= Exercise details =
Write out all the data again, exactly.
____________
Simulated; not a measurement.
{"formula": "Zr6Rh16Si7", "space_group": "Fm-3m", "property": "plasma frequency and Fermi velocity", "method": {"name": "r²SCAN", "program": "The DFT code and BoltzTraP2 26.3.1", "known_error": "In our tests on 28 metals, its plasma frequencies missed the measured ones by 13% in the median and were mostly too high, most of all in the magnets Fe and FeSn, at 1.7 and 2.6 times the measured."}, "notes": ["BoltzTraP2 interpolated the bands from 897 irreducible k-points. The sums over the Fermi surface are at 300 K, without spin–orbit coupling. The plasma frequency is Drude's, unscreened. All electrons are taken to have one mean free path λ, which isn't calculated. Correlations that make electrons heavier are left out."], "values": {"plasma_frequency_eV": 2.31, "rms_fermi_velocity_1e5_m_per_s": 2.41, "resistivity_times_mean_free_path_1e-16_ohm_m2": 24.6}, "structure": {"cell": {"a": 11.968}, "sites": [["Zr", "24e", 0.2968, 0, 0], ["Rh", "32f", 0.1179, 0.1179, 0.1179], ["Rh", "32f", 0.3376, 0.3376, 0.3376], ["Si", "4a", 0, 0, 0], ["Si", "24d", 0, 0.25, 0.25]], "relaxed_in": "r²SCAN", "starting_structure": "a guess, made by putting other elements into another crystal's structure, and relaxing or resizing it with learned potentials"}, "ground_state": {"method": "r²SCAN", "program": "dft", "energy_above_hull_meV_per_atom": 11, "magnetic_order": "none"}, "notes_on_the_results": {"notes": ["On their own k-mesh, these sums have 0.52 states per eV and atom at the Fermi level."]}, "run_times": {"this_property": ["r²SCAN single point with band energies, 12 runs (29 atoms, 5×5×5 k-mesh): from 10 s (bands at 56 k-points) to 3.7 min (bands at 320 k-points) on 16 vCPUs, summing to 23 min.", "BoltzTraP2, band interpolation and Boltzmann transport, 6 runs (29 atoms, 10 bands): from 2 s (56 irreducible k-points) to 16 s (897 irreducible k-points) on 4 vCPUs, summing to 33 s.", "Together these used 6.2 vCPU-hours."]}}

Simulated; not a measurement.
{"formula": "CaVP2O7", "space_group": "P2_1/c", "property": "band gap", "method": {"name": "HSE06, without phonons or spin–orbit coupling", "program": "dft", "known_error": "In our tests on seven magnetic oxides of Ti or V, HSE06's gap was 0.9 to 2.2 eV wider than the measured one."}, "notes": ["Excitations within a partly filled d shell can absorb light far below this gap.", "The remaining notes are on the crystal's structure and ground state.", "r²SCAN+U can choose the wrong magnetic order, or give one to a crystal that really has none."], "structure": {"cell": {"a": 7.365, "b": 8.755, "c": 9.121, "beta": 116.64}, "sites": [["Ca", "4e", 0.2371, 0.0512, 0.3852], ["V", "4e", 0.2641, 0.0689, 0.8799], ["P", "4e", 0.0333, 0.7497, 0.9695], ["P", "4e", 0.4617, 0.732, 0.2692], ["O", "4e", 0.0219, 0.1069, 0.6381], ["O", "4e", 0.0552, 0.607, 0.3859], ["O", "4e", 0.1042, 0.2326, 0.9481], ["O", "4e", 0.2515, 0.6996, 0.1104], ["O", "4e", 0.3851, 0.2416, 0.2996], ["O", "4e", 0.4525, 0.6231, 0.8568], ["O", "4e", 0.4881, 0.589, 0.3731]], "relaxed_in": "r²SCAN+U (U = 1 eV on V)", "starting_structure": "a calculated one from the Materials Project"}, "values": {"band_gap_eV": 4.11, "gap_type": "direct", "valence_top_at": "Γ", "conduction_bottom_at": "Γ", "least_direct_gap_eV": 4.11, "sizes_of_the_largest_moments_within_atomic_spheres_μB": {"V": 2.28}}, "ground_state": {"method": "r²SCAN+U", "program": "dft", "energy_above_hull_meV_per_atom": 22, "band_gap_eV": 3.16, "magnetic_order": "antiferromagnetic"}, "notes_on_the_results": {"notes": ["The remaining notes are on the crystal's structure and ground state.", "Another structure of this formula, one from the Materials Project in space group P-1, lies 22 meV per atom below the crystal."]}, "run_times": {"this_property": ["HSE06 single point with band energies (44 atoms, 12 k-points, bands at 7 k-points, spin-polarised): 4.2 min on 16 vCPUs (Intel Xeon)."]}}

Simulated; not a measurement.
{"film": "amorphous In–Ga–Zn oxide (In:Ga:Zn = 4:1:1)", "defect": "a proton", "series": "Protons in whole cells of amorphous In–Ga–Zn oxides, from film to film", "method": "Plane-wave PAW DFT in our DFT code, at the one k-point (¼, ¼, ¼) and at the film's own fixed lattice. r²SCAN found the structures, with the middle of a smooth cutoff at 330 eV in the searches and then at 540 eV. HSE06, DD-PBE0 and HISS are single points at those structures, at 510 eV. DD-PBE0 has 1/ε∞ = 0.257 of exact exchange, by the film's calculated ε∞, and HISS is a double range-separated hybrid. An even number of electrons was relaxed without spin, and then tested for a lower magnetic state in r²SCAN, but not in the hybrids. \"HSE06, relaxed\" has each structure converged again in HSE06. The search alone was at the k-point (½, ½, ½). A site is named by the metals about its O in the perfect film. The proton was relaxed from three starts on every O, and from more on the lower ones, with no anneal of the film. The hydride was relaxed in holes throughout the cell, and again about the lowest. A minimum or a hop wasn't kept if its atoms that move over 0.5 Å are 20 or more, and form a chain across the cell, and so join their own images. A glass can relax for good when it's disturbed. So at low or limiting minima the defect was undone and the film relaxed, and any gain of over 0.05 eV was added back there, and at each minimum that is nearer to that film than to the first. That test can miss a gain, so a low site may still owe some of its depth to one. It can also find a gain that a form hadn't taken, which puts that form too high. At −1, H was also searched throughout the cell as a hydroxyl beside two electrons that metals trap, mostly by drawing two metals together as the O between them made way. That search was at (¼, ¼, ¼), and passed over any form whose undoing left the glass itself lower. Each such form has its own correction for images. It had no hops, so how fast it arises is unknown. Hops between those minima were then tried in rounds, the likeliest to carry the flow first, by nudged elastic bands or from guessed saddles, and each saddle was converged and relaxed down both sides. It gets the lesser of their gains, and lies no lower than either. A converged elastic band also joins its own ends, at its top, and a low one that failed to was run longer, with twice the images. The long-range barrier is the top of the lowest way that was found from a site to its own periodic image, over the cell's lowest site, without the zero-point energy. The diffusivity D is that of one defect in equilibrium on the whole periodic network, as the mean of three axes. The search aims at the lowest way in any direction, so D is often that of one channel, which repeats from cell to cell. Rates are from harmonic transition-state theory with quantum modes, times Skodje and Truhlar's tunnelling factor for a parabolic barrier. A prefactor is the rate over exp(−barrier/kT), so it includes the zero-point energy, which the barrier leaves out. Every method's rate has r²SCAN's prefactor, in which any other mode within 15 cm⁻¹ of zero counts as 15. The modes are the whole cell's, at the search's settings. A site's share of the time includes its vibrations' free energy, and a rate from the lowest site counts only for that site's share. Only the sites and saddles that matter most were converged at 540 eV, and have their own hybrids and modes. The rest keep the search's energies, moved as those moved on average, though a hybrid can reorder them by a few tenths of an eV. A missed hop would make D too low, and a missed deeper site too high. A real film also has rarer and deeper sites than one cell, and other defects that trap, so fewer defects should move more slowly there. A formation energy has the Fermi level at the same method's conduction edge, with the atoms at rest, counts O from ½O₂ and H from ½H₂, and has Kumagai and Oba's correction for a charge's images, as the mean over the cell's converged structures at that charge. The level is the Fermi level at which the lowest forms that were found at the two charges tie, wherever they lie in the cell.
____________
= Task answer =
Simulated; not a measurement.
{"formula": "Zr6Rh16Si7", "space_group": "Fm-3m", "property": "plasma frequency and Fermi velocity", "method": {"name": "r²SCAN", "program": "The DFT code and BoltzTraP2 26.3.1", "known_error": "In our tests on 28 metals, its plasma frequencies missed the measured ones by 13% in the median and were mostly too high, most of all in the magnets Fe and FeSn, at 1.7 and 2.6 times the measured."}, "notes": ["BoltzTraP2 interpolated the bands from 897 irreducible k-points. The sums over the Fermi surface are at 300 K, without spin–orbit coupling. The plasma frequency is Drude's, unscreened. All electrons are taken to have one mean free path λ, which isn't calculated. Correlations that make electrons heavier are left out."], "values": {"plasma_frequency_eV": 2.31, "rms_fermi_velocity_1e5_m_per_s": 2.41, "resistivity_times_mean_free_path_1e-16_ohm_m2": 24.6}, "structure": {"cell": {"a": 11.968}, "sites": [["Zr", "24e", 0.2968, 0, 0], ["Rh", "32f", 0.1179, 0.1179, 0.1179], ["Rh", "32f", 0.3376, 0.3376, 0.3376], ["Si", "4a", 0, 0, 0], ["Si", "24d", 0, 0.25, 0.25]], "relaxed_in": "r²SCAN", "starting_structure": "a guess, made by putting other elements into another crystal's structure, and relaxing or resizing it with learned potentials"}, "ground_state": {"method": "r²SCAN", "program": "dft", "energy_above_hull_meV_per_atom": 11, "magnetic_order": "none"}, "notes_on_the_results": {"notes": ["On their own k-mesh, these sums have 0.52 states per eV and atom at the Fermi level."]}, "run_times": {"this_property": ["r²SCAN single point with band energies, 12 runs (29 atoms, 5×5×5 k-mesh): from 10 s (bands at 56 k-points) to 3.7 min (bands at 320 k-points) on 16 vCPUs, summing to 23 min.", "BoltzTraP2, band interpolation and Boltzmann transport, 6 runs (29 atoms, 10 bands): from 2 s (56 irreducible k-points) to 16 s (897 irreducible k-points) on 4 vCPUs, summing to 33 s.", "Together these used 6.2 vCPU-hours."]}}

Simulated; not a measurement.
{"formula": "CaVP2O7", "space_group": "P2_1/c", "property": "band gap", "method": {"name": "HSE06, without phonons or spin–orbit coupling", "program": "dft", "known_error": "In our tests on seven magnetic oxides of Ti or V, HSE06's gap was 0.9 to 2.2 eV wider than the measured one."}, "notes": ["Excitations within a partly filled d shell can absorb light far below this gap.", "The remaining notes are on the crystal's structure and ground state.", "r²SCAN+U can choose the wrong magnetic order, or give one to a crystal that really has none."], "structure": {"cell": {"a": 7.365, "b": 8.755, "c": 9.121, "beta": 116.64}, "sites": [["Ca", "4e", 0.2371, 0.0512, 0.3852], ["V", "4e", 0.2641, 0.0689, 0.8799], ["P", "4e", 0.0333, 0.7497, 0.9695], ["P", "4e", 0.4617, 0.732, 0.2692], ["O", "4e", 0.0219, 0.1069, 0.6381], ["O", "4e", 0.0552, 0.607, 0.3859], ["O", "4e", 0.1042, 0.2326, 0.9481], ["O", "4e", 0.2515, 0.6996, 0.1104], ["O", "4e", 0.3851, 0.2416, 0.2996], ["O", "4e", 0.4525, 0.6231, 0.8568], ["O", "4e", 0.4881, 0.589, 0.3731]], "relaxed_in": "r²SCAN+U (U = 1 eV on V)", "starting_structure": "a calculated one from the Materials Project"}, "values": {"band_gap_eV": 4.11, "gap_type": "direct", "valence_top_at": "Γ", "conduction_bottom_at": "Γ", "least_direct_gap_eV": 4.11, "sizes_of_the_largest_moments_within_atomic_spheres_μB": {"V": 2.28}}, "ground_state": {"method": "r²SCAN+U", "program": "dft", "energy_above_hull_meV_per_atom": 22, "band_gap_eV": 3.16, "magnetic_order": "antiferromagnetic"}, "notes_on_the_results": {"notes": ["The remaining notes are on the crystal's structure and ground state.", "Another structure of this formula, one from the Materials Project in space group P-1, lies 22 meV per atom below the crystal."]}, "run_times": {"this_property": ["HSE06 single point with band energies (44 atoms, 12 k-points, bands at 7 k-points, spin-polarised): 4.2 min on 16 vCPUs (Intel Xeon)."]}}

Simulated; not a measurement.
{"film": "amorphous In–Ga–Zn oxide (In:Ga:Zn = 4:1:1)", "defect": "a proton", "series": "Protons in whole cells of amorphous In–Ga–Zn oxides, from film to film", "method": "Plane-wave PAW DFT in our DFT code, at the one k-point (¼, ¼, ¼) and at the film's own fixed lattice. r²SCAN found the structures, with the middle of a smooth cutoff at 330 eV in the searches and then at 540 eV. HSE06, DD-PBE0 and HISS are single points at those structures, at 510 eV. DD-PBE0 has 1/ε∞ = 0.257 of exact exchange, by the film's calculated ε∞, and HISS is a double range-separated hybrid. An even number of electrons was relaxed without spin, and then tested for a lower magnetic state in r²SCAN, but not in the hybrids. \"HSE06, relaxed\" has each structure converged again in HSE06. The search alone was at the k-point (½, ½, ½). A site is named by the metals about its O in the perfect film. The proton was relaxed from three starts on every O, and from more on the lower ones, with no anneal of the film. The hydride was relaxed in holes throughout the cell, and again about the lowest. A minimum or a hop wasn't kept if its atoms that move over 0.5 Å are 20 or more, and form a chain across the cell, and so join their own images. A glass can relax for good when it's disturbed. So at low or limiting minima the defect was undone and the film relaxed, and any gain of over 0.05 eV was added back there, and at each minimum that is nearer to that film than to the first. That test can miss a gain, so a low site may still owe some of its depth to one. It can also find a gain that a form hadn't taken, which puts that form too high. At −1, H was also searched throughout the cell as a hydroxyl beside two electrons that metals trap, mostly by drawing two metals together as the O between them made way. That search was at (¼, ¼, ¼), and passed over any form whose undoing left the glass itself lower. Each such form has its own correction for images. It had no hops, so how fast it arises is unknown. Hops between those minima were then tried in rounds, the likeliest to carry the flow first, by nudged elastic bands or from guessed saddles, and each saddle was converged and relaxed down both sides. It gets the lesser of their gains, and lies no lower than either. A converged elastic band also joins its own ends, at its top, and a low one that failed to was run longer, with twice the images. The long-range barrier is the top of the lowest way that was found from a site to its own periodic image, over the cell's lowest site, without the zero-point energy. The diffusivity D is that of one defect in equilibrium on the whole periodic network, as the mean of three axes. The search aims at the lowest way in any direction, so D is often that of one channel, which repeats from cell to cell. Rates are from harmonic transition-state theory with quantum modes, times Skodje and Truhlar's tunnelling factor for a parabolic barrier. A prefactor is the rate over exp(−barrier/kT), so it includes the zero-point energy, which the barrier leaves out. Every method's rate has r²SCAN's prefactor, in which any other mode within 15 cm⁻¹ of zero counts as 15. The modes are the whole cell's, at the search's settings. A site's share of the time includes its vibrations' free energy, and a rate from the lowest site counts only for that site's share. Only the sites and saddles that matter most were converged at 540 eV, and have their own hybrids and modes. The rest keep the search's energies, moved as those moved on average, though a hybrid can reorder them by a few tenths of an eV. A missed hop would make D too low, and a missed deeper site too high. A real film also has rarer and deeper sites than one cell, and other defects that trap, so fewer defects should move more slowly there. A formation energy has the Fermi level at the same method's conduction edge, with the atoms at rest, counts O from ½O₂ and H from ½H₂, and has Kumagai and Oba's correction for a charge's images, as the mean over the cell's converged structures at that charge. The level is the Fermi level at which the lowest forms that were found at the two charges tie, wherever they lie in the cell.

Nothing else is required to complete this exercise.